On Wed, Apr 24, 2002 at 06:24:05PM -0400, Daniel Berlin wrote:
> On Wed, 24 Apr 2002, Kurt Garloff wrote:
> > I'd like to add a few comments again:
> > * I was expecting to find the AST inliner in gcc-3.1.
> >   I do believe it's more sane starting to inline from the leaves of
> >   a call tree than from the root, so I would have expected that approach
> >   (if tuned well) to win all benchmarks.
> 
> Do you have anything to back up that statement?

If you refer to backing it up by numbers: No. I did not implement this nor
did I try to do a real investigation of what is done in the AST branch.

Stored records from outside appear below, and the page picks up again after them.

Relaxed structures: Al2NP

In Al2NP, one P atom in 8 (site 1 of 2) was replaced by Si or Ge. All runs used one cell of 32 atoms, in which the atoms and the lattice relaxed.

Al2NP (Cm), relaxed in r2SCAN:
{"group": "Cm", "cell": {"a": 11.429, "b": 3.462, "c": 6.058, "beta": 100.94}, "sites": [["Al", "2a", 0.0242, 0.5, 0.5487], ["Al", "2a", 0.2381, 0, 0.7843], ["Al", "2a", 0.263, 0.5, 0.2105], ["Al", "2a", 0.477, 0.5, 0.9474], ["N", "2a", 0.0679, 0, 0.7048], ["N", "2a", 0.3036, 0.5, 0.9207], ["P", "2a", 0.0574, 0.5, 0.1769], ["P", "2a", 0.3186, 0, 0.4567]]}

Al2NP (Cm), relaxed in r2SCAN+rVV10:
{"group": "Cm", "cell": {"a": 11.414, "b": 3.457, "c": 6.049, "beta": 100.98}, "sites": [["Al", "2a", 0.0244, 0.5, 0.5488], ["Al", "2a", 0.2381, 0, 0.7846], ["Al", "2a", 0.2631, 0.5, 0.2106], ["Al", "2a", 0.4769, 0.5, 0.9469], ["N", "2a", 0.068, 0, 0.7048], ["N", "2a", 0.3035, 0.5, 0.9204], ["P", "2a", 0.0573, 0.5, 0.1768], ["P", "2a", 0.3187, 0, 0.4571]]}

Si substituting for P (site 1 of 2) in Al2NP (Cm), 1 in 8, relaxed in r2SCAN:
32
Lattice="-4.6691 -1.6986 -6.019 -5.7424 5.0982 0.0286 1.0725 6.7976 -6.0483" pbc="T T T"
P -8.854 8.499 -10.953
Al -6.528 8.503 -10.79
P -6.175 6.793 -9.303
Al -3.904 3.409 -8.765
Al -3.919 6.809 -8.763
N -3.566 1.701 -7.846
N -3.562 5.113 -7.837
N -3.583 8.467 -7.765
Al -7.472 3.4 -7.312
Al -1.703 5.097 -7.342
Al -7.457 6.81 -7.323
N -6.873 1.692 -6.501
N -6.873 5.114 -6.503
N -1.093 6.796 -6.497
N -6.781 8.492 -6.507
Al -4.92 1.762 -6.435
Al -4.921 5.039 -6.432
Al -4.855 8.458 -6.319
P -4.191 0.095 -4.941
Si -4.147 3.399 -4.869
P -4.199 6.701 -4.93
Al -1.798 3.397 -4.788
Al -1.879 6.777 -4.762
Al -7.606 5.116 -4.745
P -1.487 1.701 -3.256
P -7.257 3.409 -3.243
P -1.489 5.093 -3.248
Al -4.988 6.779 -2.695
Al -5.007 3.398 -2.643
N -4.666 5.114 -1.703
Al -2.789 1.689 -1.295
Al -0.215 0.035 -0.288

Si substituting for P (site 1 of 2) in Al2NP (Cm), 1 in 8, relaxed in PBEsol:
32
Lattice="-4.659 -1.6933 -6.0178 -5.7363 5.0839 0.0331 1.0749 6.7772 -6.0511" pbc="T T T"
P -8.833 8.474 -10.954
Al -6.502 8.478 -10.786
P -6.165 6.769 -9.29
Al -3.881 3.4 -8.772
Al -3.9 6.79 -8.766
N -3.554 1.698 -7.855
N -3.547 5.098 -7.845
N -3.575 8.441 -7.765
Al -7.467 3.39 -7.297
Al -1.698 5.081 -7.332
Al -7.449 6.793 -7.31
N -6.865 1.689 -6.501
Al -4.917 1.769 -6.461
Al -4.921 5.013 -6.46
N -6.867 5.099 -6.505
N -1.091 6.776 -6.497
N -6.767 8.468 -6.509
Al -4.845 8.425 -6.323
P -4.181 0.117 -4.943
Si -4.133 3.393 -4.864
P -4.199 6.658 -4.93
Al -1.776 3.389 -4.789
Al -1.874 6.753 -4.76
Al -7.587 5.104 -4.741
P -1.488 1.698 -3.243
P -7.249 3.402 -3.229
P -1.489 5.077 -3.232
Al -4.975 6.758 -2.691
Al -4.996 3.388 -2.63
N -4.664 5.099 -1.699
Al -2.79 1.683 -1.282
Al -0.22 0.044 -0.292

Si substituting for P (site 1 of 2) in Al2NP (Cm), 1 in 8, relaxed in r2SCAN+rVV10:
32
Lattice="-4.6617 -1.6957 -6.0108 -5.7344 5.0896 0.0295 1.0719 6.7861 -6.0409" pbc="T T T"
P -8.841 8.484 -10.938
Al -6.516 8.489 -10.776
P -6.165 6.781 -9.289
Al -3.894 3.404 -8.754
Al -3.91 6.797 -8.752
N -3.56 1.699 -7.837
N -3.555 5.104 -7.827
N -3.577 8.453 -7.754
Al -7.461 3.394 -7.301
Al -1.7 5.088 -7.332
Al -7.446 6.799 -7.312
N -6.864 1.689 -6.493
N -6.863 5.105 -6.495
N -1.091 6.784 -6.489
N -6.771 8.478 -6.499
Al -4.913 1.76 -6.43
Al -4.915 5.03 -6.426
Al -4.848 8.443 -6.312
P -4.184 0.098 -4.934
Si -4.14 3.395 -4.861
P -4.193 6.687 -4.923
Al -1.792 3.391 -4.782
Al -1.875 6.765 -4.756
Al -7.594 5.107 -4.738
P -1.485 1.697 -3.249
P -7.247 3.403 -3.236
P -1.486 5.085 -3.242
Al -4.979 6.768 -2.69
Al -4.999 3.392 -2.637
N -4.66 5.105 -1.7
Al -2.786 1.686 -1.292
Al -0.216 0.036 -0.289

Ge substituting for P (site 1 of 2) in Al2NP (Cm), 1 in 8, spin-polarized, relaxed in r2SCAN:
32
Lattice="-4.6704 -1.7002 -6.0138 -5.7487 5.1069 0.0313 1.0741 6.8064 -6.0446" pbc="T T T"
P -8.86 8.512 -10.946
Al -6.533 8.516 -10.779
P -6.179 6.804 -9.294
Al -3.902 3.416 -8.759
Al -3.921 6.82 -8.76
N -3.566 1.703 -7.844
N -3.563 5.123 -7.833
N -3.586 8.48 -7.76
Al -7.476 3.405 -7.305
Al -1.705 5.105 -7.334
Al -7.463 6.822 -7.315
N -6.879 1.694 -6.494
N -6.88 5.122 -6.496
N -1.094 6.806 -6.49
N -6.786 8.505 -6.496
Al -4.926 1.756 -6.44
Al -4.929 5.058 -6.436
Al -4.858 8.471 -6.313
P -4.193 0.098 -4.94
Ge -4.145 3.406 -4.861
P -4.202 6.71 -4.929
Al -1.78 3.402 -4.774
Al -1.881 6.787 -4.756
Al -7.614 5.124 -4.737
P -1.483 1.699 -3.25
P -7.27 3.415 -3.235
P -1.486 5.104 -3.242
Al -4.989 6.787 -2.693
Al -5.022 3.403 -2.63
N -4.67 5.12 -1.7
Al -2.793 1.691 -1.293
Al -0.216 0.035 -0.287

Ge substituting for P (site 1 of 2) in Al2NP (Cm), 1 in 8, spin-polarized, relaxed in PBEsol:
32
Lattice="-4.6717 -1.6757 -6.0267 -5.758 5.0346 0.037 1.0875 6.7166 -6.0702" pbc="T T T"
P -8.856 8.398 -10.986
Al -6.522 8.395 -10.809
P -6.177 6.698 -9.307
Al -3.859 3.371 -8.815
Al -3.905 6.73 -8.794
N -3.549 1.687 -7.882
N -3.533 5.048 -7.875
N -3.584 8.357 -7.773
Al -7.513 3.355 -7.31
Al -1.681 5.036 -7.349
Al -7.466 6.727 -7.33
Al -4.965 1.804 -6.55
Al -4.971 4.926 -6.567
N -6.897 1.681 -6.504
N -6.901 5.041 -6.513
N -1.083 6.723 -6.503
N -6.768 8.378 -6.514
Al -4.848 8.303 -6.326
P -4.197 0.234 -4.945
P -4.21 6.483 -4.933
Ge -4.095 3.39 -4.821
Al -1.708 3.366 -4.788
Al -7.62 5.066 -4.751
Al -1.879 6.676 -4.774
P -1.486 1.683 -3.237
P -7.286 3.372 -3.234
P -1.472 5.035 -3.21
Al -4.992 6.688 -2.698
Al -5.052 3.355 -2.589
N -4.697 5.055 -1.684
Al -2.806 1.667 -1.282
Al -0.227 0.086 -0.275

Ge substituting for P (site 1 of 2) in Al2NP (Cm), 1 in 8, spin-polarized, relaxed in r2SCAN+rVV10:
32
Lattice="-4.6624 -1.6972 -6.0051 -5.7404 5.0977 0.0324 1.0737 6.7942 -6.0371" pbc="T T T"
P -8.845 8.497 -10.93
Al -6.52 8.501 -10.763
P -6.168 6.791 -9.278
Al -3.892 3.41 -8.748
Al -3.911 6.808 -8.748
N -3.559 1.7 -7.834
N -3.556 5.114 -7.823
N -3.579 8.465 -7.749
Al -7.465 3.398 -7.292
Al -1.701 5.095 -7.322
Al -7.452 6.81 -7.302
N -6.869 1.691 -6.485
N -6.87 5.113 -6.488
N -1.092 6.794 -6.482
N -6.775 8.49 -6.488
Al -4.919 1.754 -6.435
Al -4.922 5.047 -6.431
Al -4.85 8.455 -6.305
P -4.186 0.101 -4.934
Ge -4.138 3.401 -4.854
P -4.196 6.695 -4.922
Al -1.774 3.396 -4.768
Al -7.6 5.115 -4.73
Al -1.877 6.775 -4.75
P -1.481 1.696 -3.243
P -7.259 3.409 -3.227
P -1.484 5.095 -3.235
Al -4.98 6.775 -2.688
Al -5.013 3.397 -2.625
N -4.663 5.11 -1.697
Al -2.789 1.688 -1.289
Al -0.217 0.036 -0.288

I do have some reasoning so. Just common sense, nothing more. Well, maybe
the fact that it did not completely fail the last time I applied it to the
inlining heuristics.

> Are there any commercial compilers that do it that way?

I don't know.

Let me just give my reasoning: 
What you should make sure to inline, is the fast functions which are called
the most often, preferably from not so many different places. Agreed?
In a call tree, you will have one root function (main) and normally several
leaf functions.
Normally, you will have a function F somewhere which calls  more than one
function, say N functions and/or calls other functions from within a loop
(with say M iterations). This will be the case for most non-trivial and/or
time-consuming programs.

                                        /-> J
                      F -> (N times) G *--> H
		                        \-> I -> K 

Which is where you win if you started inlining from the leaves:
If you inlined the function itself (because you started from the root)
and ran out of your recursive inlining budget, you have just done one
inline operation, resulting in saving one call. If you started from the
leaves, you would save N and/or M calls. (This happens whether you inline
the functions G itself or the functions that are called on below G, assuming
those calls are unconditional.)

I think this makes some sense, no?

Now, for C++ there's another reason: You often have accessor functions like
inline T  Vector<T>::operator () (const int i) const { return data[i]; }
inline T& Vector<T>::operator () (const int i)       { return data[i]; }

Those are very small functions and they are called very often from loops.
They are called much more often than most other functions. So inlining them
is paramount.

> Intel's, for instance, has only a few differences from what we have.
> This is what they do:
> 
> Start at root.

I would not do that.

> At most 2000 intel intermediate code statements are inlined into the 
> caller.
> 
> 1. Functions with the following substrings in their name are not inlined: 
> (various names signifying aborts, exits, fails, and warns, as well as 
> alloca)

Exception handling in general does not need to be tuned much for performance.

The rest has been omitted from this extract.